Measures. The independent variable in this study was the visualization used to answer the questions. The dependent measure was the answers to the questions. For each of the three tasks we showed the subjects four different instances and evaluated the total correct responses against the total incorrect responses. We then looked at each question and compared the control treatment versus the experimental treatment. We used Fisher’s Exact Test to determine significance because we had non-parametric data.

4.2 Controlled Experiment Results

Table 1 tabulates the results for the three questions. We will now explain each result in more detail.

Table 1. Results from controlled experiment.

RQ1: Identification. When we asked the participants to identify TDD, we found that significantly more participants correctly identified TDD and non-TDD sessions using TDDViz than when using the default cyber-dojo visualization, as Table 1 shows (Fisher’s Exact Test: p<.0005). This shows that our visualization does indeed aid in identifying TDD.

RQ2: Comprehension.
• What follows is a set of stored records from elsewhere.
| Formula | Symmetry | System | Method | Remark | Result | observed |
|---|---|---|---|---|---|---|
| tin mercury zinc sulfide (SnHg<sub>2</sub>Zn<sub>3</sub>S<sub>6</sub>) | C2 | - | PBEsol | - | V/N 18.5 Å³ per atom | - |
| LiBrF<sub>6</sub> | R-3m | - | TASK | - | harmonic mean of the directional hole effective masses 1.933 m_e | - |
| rock salt indium antimonide | Fm-3m | P = 1 GPa | r2SCAN | - | bulk modulus B 60 GPa | InSb (phase not stated) at ambient pressure: bulk modulus = 47.9 GPa (77.6 K, from single-crystal elastic constants) |
| ScMnCu<sub>2</sub> intermetallic | P4/mmm | - | MACE-MPA-0 (machine-learned potential) | doubtful: it relaxed to a cell whose proportions differ from the given one's by over 8% | lowest ω<sub>opt</sub>(Γ) (< 0 if imaginary) 74.13 1/cm | - |
| MgNi2Te3 | P6322 | -0.8% biaxial strain in the (0001) plane | PET-OMat-S (machine-learned potential) | - | V/N 21.0 Å³ per atom | - |
| Cd<sub>2</sub>Ge<sub>3</sub>O<sub>8</sub> | C2/m | - | PBEsol | - | electron band mass 0.23 m_e | - |
| yttrium manganese palladium arsenide (Y<sub>2</sub>MnPd<sub>4</sub>As<sub>3</sub>) | P-4m2 | - | PBEsol | - | V/N 17.9 Å³ per atom | - |
| ScAsS4 | I-4 | - | HISS+SOC | without LO-TO splitting | ω<sub>max</sub>(Γ) 440 1/cm | - |
| Fe<sub>3</sub>Co<sub>4</sub>Ga<sub>2</sub> intermetallic | P-3m1 | - | r2SCAN | - | DOS within ~0.2 eV of E<sub>F</sub> 0.305 states/eV per atom; electron spin polarization in an energy window around E<sub>F</sub> 7.29 %; largest atomic spin magnetic moment 2.893 μ_B | - |
| Cu<sub>3</sub>As<sub>2</sub>O<sub>8</sub> | P-1 | - | HSE06 | not the ground state | formation energy -1.06 eV per atom | Cu3As2O8 (P21/c): formation enthalpy = -1522.6 kJ/mol (298 K) |
| InAl2NSb2 | Cm | on the lattice of InGa2NSb2 | r2SCAN | - | DOS within ~0.2 eV of E<sub>F</sub> 0.153 states/eV per atom | - |
| La2CrAlO6 | P4/mmm | on the lattice of Ac2CrAlO6 | PBEsol | - | C<sub>44</sub> 103.4 GPa; largest atomic spin magnetic moment 2.374 μ_B; Hill-averaged Poisson ratio 0.231; v<sub>L</sub> (polycrystal) 6.882 km s⁻¹; v<sub>t</sub> (polycrystal) 4.072 km s⁻¹; Debye temperature from elastic constants 592.6 K | - |
| C<sub>23</sub>H<sub>12</sub>F<sub>3</sub>NO<sub>6</sub>S<sub>4</sub> | P-1 | - | LDA | - | theoretical band gap E<sub>g</sub> 0.89 eV | - |
| manganese gallium germanide (Mn<sub>4</sub>GaGe<sub>3</sub>) | R3 | - | PBEsol | - | DOS within ~0.2 eV of E<sub>F</sub> 0.818 states/eV per atom; electron spin polarization in an energy window around E<sub>F</sub> 15.64 %; largest atomic spin magnetic moment 1.736 μ_B | - |
| radium chromium sulfide (RaCrS<sub>2</sub>) | P4/nmm | spin polarisation off | r2SCAN | - | V/N 23.4 Å³ per atom | - |
| hafnium zirconium nitride (HfZr<sub>3</sub>N<sub>4</sub>) | C2/m | under uniaxial strain of +1.5% in the [100] direction | HSE06 | - | DOS within ~0.2 eV of E<sub>F</sub> 0.244 states/eV per atom | - |
| ScV2B6 | P6/mmm | - | SevenNet-l3i5 (machine-learned potential) | - | V/N 8.4 Å³ per atom | - |
| NbW<sub>4</sub>Mo intermetallic | C2/m | - | HSE06 | - | formation energy -0.06 eV per atom | - |
| CaIrO3-type alumina | - | P = 6 GPa | DSH | - | theoretical direct band gap 8.326 eV | Al2O3 (R-3c) at ambient pressure: band gap = 9.0 eV |
| MgZn<sub>2</sub>InGaO<sub>6</sub> | Pm | (001) plane strained biaxially by +1.5% | PBEsol | - | electron band mass 0.19 m_e | - |
| lanthanum yttrium oxide (La<sub>7</sub>YO<sub>12</sub>) | Pm | +1.6% biaxial strain in (001), no Poisson relaxation | HSE06 | - | theoretical band gap E<sub>g</sub> 3.93 eV | - |
| scandium indium aluminum nitride (ScIn<sub>3</sub>AlN<sub>5</sub>) | Imm2 | (001) plane strained biaxially by +2% | HSE06 | - | theoretical direct band gap 1.614 eV; strain energy 4.950 meV atom⁻¹; average of the two in-plane principal stresses (tension taken as positive) 2.728 GPa | - |
| PtAuAg<sub>2</sub> intermetallic | R-3m | under uniaxial strain of +2.4% in the [0001] direction | PBEsol | - | V/N 16.3 Å³ per atom | - |
| Ti2N2O | Cmc21 | - | SevenNet-l3i5+D3(BJ) (machine-learned potential) | - | Hill-averaged shear modulus G<sub>H</sub> 18.77 GPa; Hill-averaged Young's modulus 51.53 GPa; Hill-averaged Poisson ratio 0.372; v<sub>L</sub> (polycrystal) 5.692 km s⁻¹; v<sub>t</sub> (polycrystal) 2.566 km s⁻¹; Debye temperature from elastic constants 340.0 K | - |
| Mn<sub>3</sub>Co<sub>2</sub>PtIr<sub>2</sub> intermetallic | Fmm2 | in the unit cell of Mn<sub>3</sub>Co<sub>2</sub>PtNi<sub>2</sub> | HSE06 | doubtful: the cells may be in different spin or electronic states, so their differences needn't come from the stated change | DOS within ~0.4 eV of E<sub>F</sub> 0.393 states/eV per atom; largest atomic spin magnetic moment 3.799 μ_B | - |
| SiZrGe<sub>2</sub>O<sub>8</sub> | P-42m | - | MACE-MPA-0 (machine-learned potential) | - | formation energy -2.33 eV per atom | - |
| C4H4O2 | P-1 | - | DSH | - | theoretical direct band gap 7.736 eV | - |
| Ge<sub>3</sub>Si<sub>6</sub>C | R3m | - | PET-OMAD-S (machine-learned potential) | - | bulk modulus B 90 GPa | - |
| IrAgNi<sub>2</sub>Al<sub>4</sub> intermetallic | I4mm | - | PET-OMat-S (machine-learned potential) | - | V/N 13.6 Å³ per atom | - |
| HfSiC<sub>2</sub> | Pmc2<sub>1</sub> | - | LDA | doubtful: it includes the strain energy of another functional's geometry | formation energy -0.16 eV per atom | - |
| silver tantalate | C2/m | P = 3 GPa | r2SCAN | - | electron band mass 0.52 m_e | - |
| CaCoSn intermetallic | P4/nmm | - | PBEsol | - | DOS within ~0.2 eV of E<sub>F</sub> 0.753 states/eV per atom; electron spin polarization in an energy window around E<sub>F</sub> 18.30 %; largest atomic spin magnetic moment 0.565 μ_B; MAE per atom (> 0 for easy axis) -0.020 meV atom⁻¹; magnetocrystalline anisotropy constant K (K > 0 for an easy axis) -0.149 MJ/m³; m<sub>L</sub> (most magnetic element) 0.039 μ_B | - |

Computed values

Within GGA-PBEsol, a sheet of GaTe is found to have a computed smallest direct gap of 1.366 eV.

Sr2HoMn3O7 (Pmmm) was studied in PBE+U, where its formation energy equals -2.67 eV per atom.

tin molybdenum selenide (SnMoSe4) (#10) was studied in rSCAN, where its density of states within about 0.2 eV of the Fermi level equals 0.500 states/eV per atom.

Within PET-OMAD-S (machine-learned potential), yttrium aluminum oxide (Y3AlO6) (#8) (+2.4% biaxial (001) strain at constant perpendicular cell length) is found to have an energy relative to the unstrained cell of 9.883 meV/atom and a mean in-plane stress, positive in tension of 3.964 GPa.

Within GGA-PBE, calcium magnesium antimonide (CaMg2Sb2) (#164) (uniaxial strain ε = +0.5% along [11-20]) is found to have a lattice constant a of 4.690 Å, a lattice constant c of 7.574 Å, a density of 3.812 g/cm³, a mean distance to the nearest neighbour of 2.950 Å, a shortest distance from Ca to its first shell of neighbours of 3.275 Å and a longest distance from Ca to its first shell of neighbours of 3.285 Å. Measurements on unstrained CaMg2Sb2 (Al2CaSi2 type, P-3m1) find a = 4.66, c = 7.58 Å (X-ray diffraction) and a density of 3.95 g/cm³ (direct density measurement).

calcium lead titanium oxide (CaPbTi2O6) (#99) was studied in GGA-PBE, where its hole mass (harmonic mean over directions) equals 0.796 m_e.

Within GGA-PBE, TiSi3O8 (#71) (remark: without LO-TO splitting) is found to have a highest zone-center phonon frequency of 892 cm⁻¹.

Within PET-OMat-S (machine-learned potential), Al8C3Sn3 (C2/m) is found to have a shear modulus (Hill average) of 22.94 GPa, a Young's modulus (Hill average) of 62.08 GPa, a Poisson's ratio (Hill average) of 0.353, a longitudinal speed of sound in a polycrystal of 5.020 km/s, a transverse speed of sound in a polycrystal of 2.391 km/s and an elastic Debye temperature of 305.7 K.

A sheet of WS2 (+2% biaxial strain in its plane) was studied in GGA-PBE (remark: without LO-TO splitting), where its highest zone-center phonon frequency equals 416 cm⁻¹.

NbVCN (#156) was studied in PET-OMat-S (machine-learned potential), where its volume equals 10.0 Å³ per atom.

A sheet of MoTiSe3Te was studied in GGA-PBEsol, where its mean distance to the nearest neighbour equals 2.553 Å, its height between the outermost atoms equals 3.522 Å, its lattice constant a equals 3.371 Å, its lattice constant b equals 5.903 Å and its mean distance from the Ti site to its 6 nearest neighbours equals 2.577 Å.

Ni2PtCuAl2 (P-4m2) (at 10 GPa) was studied in r²SCAN, where its density of states within about 0.2 eV of the Fermi level equals 0.559 states/eV per atom.

A sheet of Ta2PdS6 (+1.6% biaxial strain in its plane) was studied in DFT-LDA, where its computed band gap equals 0.00 eV.

SnGeO4 (#65) was studied in GGA-PBEsol (remark: without LO-TO splitting), where its highest zone-center phonon frequency equals 775 cm⁻¹.

tantalum niobium nitride (TaNbN2) (#174) was studied in PBE+rVV10L (remark: doubtful), where its density of states within about 0.4 eV of the Fermi level equals 0.135 states/eV per atom.

manganese cobalt nickel silicide (MnCoNiSi) (#216) was studied in SevenNet-l3i5 (machine-learned potential), where its elastic constant C11 equals 194.9 GPa, its elastic constant C12 equals 227.4 GPa and its elastic constant C44 equals 101.0 GPa.

Al2TeS (#69) (under an applied pressure of 1 GPa) was studied in r²SCAN, where its longest distance from S to its first shell of neighbours equals 2.249 Å and its change in volume equals -3.652 %.

magnesium iron boride (Mg3FeB8) (#65) was studied in GGA-PBE, where its lattice constant a equals 6.747 Å, its lattice constant b equals 10.50 Å, its lattice constant c equals 3.029 Å, its density equals 3.331 g/cm³, its mean distance to the nearest neighbour equals 1.954 Å and its shortest distance from B to its first shell of neighbours equals 1.706 Å.

orthorhombic Ba2SiO4 (#62) ((010)-plane biaxial strain: -1.5%) was studied in GGA-PBEsol, where its mean electron effective mass equals 0.56 electron masses.

Within rev-vdW-DF2, platinum palladium selenide (PtPdSe4) (#14) (under an applied pressure of 1 GPa) is found to have a computed band gap of 0.00 eV.

Within HSE, indium gallium telluride (InGa3Te4) (#156) is found to have a computed band gap of 0.68 eV.

Within PBEsol+D3, Al2SeS (#160) is found to have a hole mass (harmonic mean over directions) of 0.464 m_e.

TaTbSrBaO6 (#216) was studied in GGA-PBE, where its formation energy equals -3.12 eV per atom.

Within GGA-PBEsol, lead beryllium tin telluride (Pb2BeSn2Te5) (#99) (remark: doubtful) is found to have a density of states within about 0.2 eV of the Fermi level of 0.293 states/eV per atom.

When we asked participants why a specific code change had been made, we found that significantly more participants correctly identified why the code was changed when using TDDViz than when using the default cyber-dojo visualization (see Table 1: Comprehension, Fisher’s Exact Test: p<.0013). They were able to identify if the given code was changed or inserted to make a test pass, make a test fail or to refactor.

RQ3: Comparability. When we asked our participants to compare the amount of time that went into writing tests vs. the time that went into writing code, the experimental participants were able to outperform the control group but only by a small margin. The difference was only just approaching significance (Fisher’s Exact Test: p<0.0578). Additionally, as Table 1: Comparability shows, there were slightly more incorrect answers then correct answers for the experimental group. To answer this question, users had to mentally quantify whether the chart contained more red than green overall. In the future we plan on improving the visualization by providing a representation that provides a clear, numerical answer to this question.

4.3 Case Study

We now answer our fourth research question, which measures the accuracy of the TDD phase inference part of TDDViz, using a corpus of 2601 TDD sessions.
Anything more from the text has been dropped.